Running a research project as an applied sociologist

Drawing of me sitting at a desk in front of my laptop. I'm wearing a bright multicoloured jacket and headband

Let’s chat about what it’s like to run a typical personal research project as an applied social scientist. Outside of my paid work, I laboured on a resource on equity and diversity, which began a couple of years ago. I let you know I published this a couple of months back, but I wanted to reflect on the journey.

Part of the reason why I’m sharing this is so that you can get to know me a little better, but also because many people don’t realise what it’s like to be an applied sociologist. It means all my scholarship needs to happen outside of my paid work. It is exhausting but incredibly important to my sociological practice.

The “Intersectionality, Equity, Diversity, Inclusion, and Access” project dominated much of my spare time when I first started, and then I would go months without having the right head space to plough through.

Earlier this year, I was determined to bring it home. I spent weeks over my annual break in December 2019 and January 2020 working on it, then weekends over the first two weeks of February 2020 proofreading.
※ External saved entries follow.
# Estimates from a network trained on simulations for possibly hypothetical materials

| Crystal | Method | Gibbs free energy of grain boundary segregation [eV] |
|---|---|---|
| Y solute in Co at 750 K | ML-DFT (r2SCAN) | -1.49 |
| Ti in Cu at 400 K | ML-DFT (r2SCAN) | -0.48 |
| K solute in Ti at 400 K | ML-DFT (r2SCAN) | -0.59 |
| Au solute in Ni at 450 K | ML-DFT (r2SCAN) | -0.62 |
| In solute in Al at 500 K | ML-DFT (r2SCAN) | -0.51 |
| Cl in Co at 650 K | ML-DFT (r2SCAN) | -1.24 |
| H solute in W at 650 K | ML-DFT (r2SCAN) | -1.41 |
| Cd solute in Al at 650 K | ML-DFT (r2SCAN) | -0.37 |
| Re solute in Pt at 700 K | ML-DFT (r2SCAN) | 0.00 |
| Co solute in Ru at 600 K | ML-DFT (r2SCAN) | -0.33 |
| Ga solute in Au at 550 K | ML-DFT (r2SCAN) | -0.29 |
| Ca solute in Mo at 400 K | ML-DFT (r2SCAN) | -1.53 |
| B in Ta at 900 K | ML-DFT (r2SCAN) | -2.53 |
| Tl solute in W at 600 K | ML-DFT (r2SCAN) | -1.89 |
| Sb solute in Mo at 750 K | ML-DFT (r2SCAN) | -1.10 |
| Mg in Ag at 800 K | ML-DFT (r2SCAN) | -0.13 |
| Ni in Ti at 600 K | ML-DFT (r2SCAN) | -0.63 |
| Ca in hcp Co at 500 K | ML-DFT (r2SCAN) | -1.39 |
| Sn solute in Co at 550 K | ML-DFT (r2SCAN) | -0.65 |
| Tc solute in Ta at 700 K | ML-DFT (r2SCAN) | -0.18 |
| K solute in Au at 550 K | ML-DFT (r2SCAN) | -0.98 |
| Tl solute in Ir at 600 K | ML-DFT (r2SCAN) | -1.14 |
| Re solute in Pt at 600 K | ML-DFT (r2SCAN) | -0.01 |
| Li solute in Ru at 600 K | ML-DFT (r2SCAN) | -0.51 |
| N in Ni at 800 K | ML-DFT (r2SCAN) | -0.81 |
| I in Al at 650 K | ML-DFT (r2SCAN) | -1.78 |
| Se solute in Al at 650 K | ML-DFT (r2SCAN) | -0.89 |
| N solute in Ni at 550 K | ML-DFT (r2SCAN) | -0.87 |
| Sn solute in Ta at 500 K | ML-DFT (r2SCAN) | -0.45 |
| In solute in Pt at 900 K | ML-DFT (r2SCAN) | -0.15 |
| I solute in Au at 400 K | ML-DFT (r2SCAN) | -0.77 |
| Y in Al at 750 K | ML-DFT (r2SCAN) | -0.91 |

It is the size of a thesis, broken up into a series of short topics. It is meant to be an extensive (though not exhaustive) summary of the literature, as well as actions organisations can take to improve anti-racism, inclusion and accessibility. This is a topic dear to my heart. I despair that so many organisations think they need to reinvent the wheel. They rely on personal impressions to design interventions that don’t work, or they subject staff to countless poorly designed surveys that don’t lead to meaningful change. I wanted to produce something that shows the extensive evidence of the issues, and some of the solutions, to improving equity and diversity in organisations, especially in research sectors.
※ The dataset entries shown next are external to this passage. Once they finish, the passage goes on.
# ML estimates for known or invented materials (not simulated directly)

ML-r2SCAN+rVV10 with HSE06 band edges run on orthorhombic Si₂N₂O(110)/rhombohedral InSe(0001) finished: barrier height for electrons going from InSe to Si₂N₂O = 4.5 eV
ML-r2SCAN+rVV10 with HSE06 band edges run on triclinic Ca₂V₂O₇(101)/rhombohedral BaZrO₃(11-20) finished: barrier height for electrons going from BaZrO₃ to Ca₂V₂O₇ = -1.1 eV
ML-r2SCAN+rVV10 with HSE06 band edges run on PbFCl-type NdOCl(001)/orthorhombic CsPbBr₃(010) (remark: 4f levels left out) finished: barrier height for electrons going from CsPbBr₃ to NdOCl = 2.3 eV
ML-r2SCAN+rVV10 with HSE06 band edges run on monoclinic Sc₂Si₂O₇(010)/hexagonal SrP(10-10) finished: barrier height for electrons going from SrP to Sc₂Si₂O₇ = 0.8 eV
ML-r2SCAN+rVV10 with HSE06 band edges run on hexagonal K₃P(0001)/orthorhombic SiSe₂(100) finished: barrier height for electrons going from SiSe₂ to K₃P = 0.4 eV
ML-r2SCAN+rVV10 with HSE06 band edges run on cubic CdS(110)/orthorhombic MgB₄(001) finished: barrier height for electrons going from MgB₄ to CdS = -0.7 eV
ML-r2SCAN+rVV10 with HSE06 band edges run on rhombohedral NaInS₂(10-14)/hexagonal CdSe(10-10) finished: barrier height for electrons going from CdSe to NaInS₂ = 0.6 eV
ML-r2SCAN+rVV10 with HSE06 band edges run on cubic Li₂S(110)/trigonal SiO₂(10-10), lattice match 2 finished: barrier height for electrons going from SiO₂ to Li₂S = -0.9 eV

Once the draft was completed, I spent one entire day making sure all of the images were loaded properly into the backend of my website, as well as finding relevant examples from my previous social media posts to illustrate the points that I was making. Another day was taken up by linking the academic references and collating relevant articles that I’ve written. Chasing up my Twitter and social media posts to pepper throughout the resource took an especially long time. I also had to ensure that all my images have alt text, so that disabled people using readers can read descriptions of the images.

I had struggled on the ideal layout. Should I keep it as an exceptionally long webpage, with hyperlinks so that people can jump up and down to different sections, or should I split it up into five different pages? I received feedback from my Instagram followers via a poll. They advised the latter and so that’s what it ended up being. I used a lot of text boxes to break up the text and to visually signal advice for institutions on how to eliminate discrimination.
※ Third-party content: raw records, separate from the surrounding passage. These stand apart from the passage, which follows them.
Machine-learning estimates for possibly hypothetical materials (not calculations)

[ML-r2SCAN+U] WTaLaO6 [Pm]: F_vib(600 K) = -59 meV atom⁻¹
[ML-r²SCAN] Ti5ZnSb2 [I4/mcm]: F_vib(600 K) = -135 meV atom⁻¹
[ML-r2SCAN+U] MnTi(MgO3)2 [R-3]: F_vib(600 K) = -12 meV atom⁻¹
[ML-r2SCAN+U+rVV10] Co6SiTeO14 [P21]: F_vib(600 K) = -6 meV atom⁻¹
[ML-r²SCAN] Al10MgS16 [R3m]: F_vib(600 K) = -74 meV atom⁻¹
[ML-r²SCAN] Sc6CaK8GeS16 [P2/m]: F_vib(600 K) = -135 meV atom⁻¹
[ML-r²SCAN] InPd12Y4 [Im-3m]: F_vib(600 K) = -201 meV atom⁻¹
[ML-r2SCAN+rVV10] Dy5Sb4P [I4/m]: F_vib(600 K) = -201 meV atom⁻¹
[ML-r²SCAN] TiGdSmO5 [C2/c]: F_vib(600 K) = -65 meV atom⁻¹
[ML-r²SCAN] Ir2Ag4NaO8 [P-3m1]: F_vib(600 K) = -89 meV atom⁻¹
[ML-r2SCAN+rVV10] Zn4HgTe5 [R3m]: F_vib(600 K) = -222 meV atom⁻¹
[ML-r²SCAN] Ag2SrBaTeSe2 [Cc]: F_vib(600 K) = -247 meV atom⁻¹
[ML-r²SCAN] La2Sr2O5 [C2/m]: F_vib(600 K) = -110 meV atom⁻¹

By the time I was ready to schedule publication, it was almost 11:00 PM on a Sunday night. The “Intersectionality…” project was done and released on my own terms, at a time that suited me, and to little fanfare. I was elated! The resource is being used widely by practitioners from Australia to the USA. Around 1,500 people have read it since February, which is modest but satisfying, given the heavy topic of institutional change.

At the best of times, because my research blog consists of original research, one post can take a few hours, and up to two days finalise. So you can imagine why this resource has taken so much longer – two years in total!

On top of this resource, I was concurrently working on a couple of research papers and presentations.

Ahead of my presentation at the Australian Critical Race and Whiteness Studies Association conference in early February, I had to polish my twenty-minute presentation, reflecting on my career in equity and diversity. I drew on a number of modern classics, from the 1990s Australian collection, Intersexions, looking at their lives and work of Aboriginal and migrant women, to books by Professor Sara Ahmed, who’s been a big influence on me in the past six years. I also cited the work by Patricia Hill Collins, who was incidentally the keynote speaker, and Professor Aileen Moreton-Robinson’s Talkin’ up to the White Woman.

It’s unfortunate, but my paid work does not recognise my external academic research. Yet if I only concentrate on my paid job, I would not feel as fulfilled as a sociologist. I enjoy my day-to-day work, but I need to remain engaged with race scholarship and social justice activism. These are activities that ultimately sharpen my contribution to social policy research. If I did not keep up to date with these discussions, I would miss opportunities to bring in new ideas to my applied work, and our work would likely have less impact on the public we aim to support.

In almost every context I’ve found myself in throughout my career, I’m either the only person of colour in the room, or I’m the only minority speaking up on intersectionality. I hope this changes one day, and soon. Until then, I’ll keep sharpening my tools, during slivers of borrowed moments, right here, on this blog we share.